For locals, called Madelinots, high winds and ocean storms have always been a part of life on the islands. Dominant northwest winds blow through the Gulf of St. Lawrence throughout the winter; typically, ice cover in the north is driven south and accumulates along the north side of the island chain. A high concentration of sea ice (30 percent of the water surface or more) obstructs the storm waves that would otherwise batter cliffs and reshape road-bearing stretches of dune. Coastal ice shields the archipelago’s shores from the destructive effects of rainwater and sudden freezes. But according to ongoing studies by Montréal-based climate-research organization Ouranos, by somewhere between 2050 and 2090, there will be no ice formation in the gulf.

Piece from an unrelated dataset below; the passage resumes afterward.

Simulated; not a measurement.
{"material": "ErSi on InGaP₂(001)", "family": "semiconductors under one contact", "design": {"semiconductor": "InGaP2", "face": "(001)", "contact": "ErSi"}, "name": "ErSi on InGaP₂(001)", "semiconductor": "InGaP2", "semiconductor_face": "(001)", "contact": "ErSi", "contact_structure": "CrB type", "contact_space_group": "Cmcm", "spin": "none, so any magnetic order is left out", "terminating_element": null, "segregated_element": null, "method": "Periodic cells of alternating semiconductor and contact, each with two interfaces and its own orientation of the contact, which takes the strain. The learned potential PET-MAD chose each cell's endings and arrangement. Our DFT code then relaxed all but the semiconductor's middle in r²SCAN (PAW, 480 eV). A barrier joins r²SCAN's Fermi level to the bulk's HSE06 band edges through the electrostatic potential in that middle, with spin–orbit coupling in the valence edge. It and the interface energy are means of the cell's two interfaces. The interface energy is against the bulk semiconductor and the strained contact, whose strain energy is the learned potential's, at the chemical potentials given, which are in the middle of any range that is left free, and against the pure element for any added atoms. That with no reservoir has each cell at the potentials that favour it least, of those that the two crystals allow with the difference between the two mixed elements held as given. A relaxation has settled once its forces are under 0.12 eV/Å and the next step promises under 0.03 eV, or once they are under 0.35 eV/Å and two steps have gained under 0.03 eV.", "check_against_measurements": {"summary": "The calculated electron barriers were compared with 84 published values, for cleanly laid metals and a few silicides on 16 semiconductors, and their difference between two semiconductors under one contact was 0.42 eV off (root mean square), or 0.38 eV without two partly finished cases. Diamond, SiC, GaN and ZnO were then set aside, as their barriers had been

Researchers have noted a significant decrease in ice thickness and surface area in the gulf since the 1990s. This has benefited navigation and communication with the archipelago — the ferry from Souris, P.E.I., to Îles-de-la-Madeleine started to offer year-round service in 2009 — but is harmful to the fragile sandstone coasts.

Sandstone is susceptible to gelifraction, or frost shattering. More frequent freezing and thawing cycles are characteristic of progressively mild gulf winters. Water either melts or is rained into cracked and porous sandstone and shale, where it expands and “explodes” the rock as it freezes. Already, an annual average of 10 to 110 centimetres of coast are lost around the perimeter of the islands, though intense storms can destroy up to 10 metres along certain cliffs. With every storm comes the danger that the erosion of precious coastline will swallow sections of residents’ properties or buildings (four summer homes were moved inland last year and a storm swept away another) or will compromise vulnerable stretches of the vital south and north islands-connecting Route 199.

“Wherever we can, we will retreat,” says Mayor Joël Arseneau. “Our priority must be the protection of the public infrastructure that we all need.”

Yet it will not be easy for Madelinots to flee from the dangers of crumbling cliffs and rising waters. Many of them have centuries-old roots on the archipelago. Louis Vigneau, manager of the local Transports Québec office, says that he’s been here since 1792. “I have salt in my blood,” he laughs, “and sand also!” Two hundred and twenty years ago, his ancestors crossed the blustery gulf from Saint-Pierre et Miquelon, landing on Île du Havre Aubert, just 25 kilometres south of his present home in Cap-aux-Meules. He and the municipality are waiting for a Transports Québec study that will provide an action plan for the management of the islands’ transportation infrastructure. While they wait, they reinforce threatened stretches of highway with sand dredged up from the major harbour on Île du Cap aux Meules.

Guglielmo Tita, scientific director of the Research Centre on Island and Maritime Studies at Université du Québec à Rimouski and a resident of Îles-de-la-Madeleine for the past nine years, attests to the anxiety that pervades the archipelago, particularly during stormy weather. Yet Tita is originally from Sicily, Italy, where the island landscape is dominated by the active volcano Mount Etna. “People live on and around the volcano just as people live here, where there are serious erosion problems,” he says. “While we apprehend and fear the danger, it is our land. It’s where we live, and we continue living.”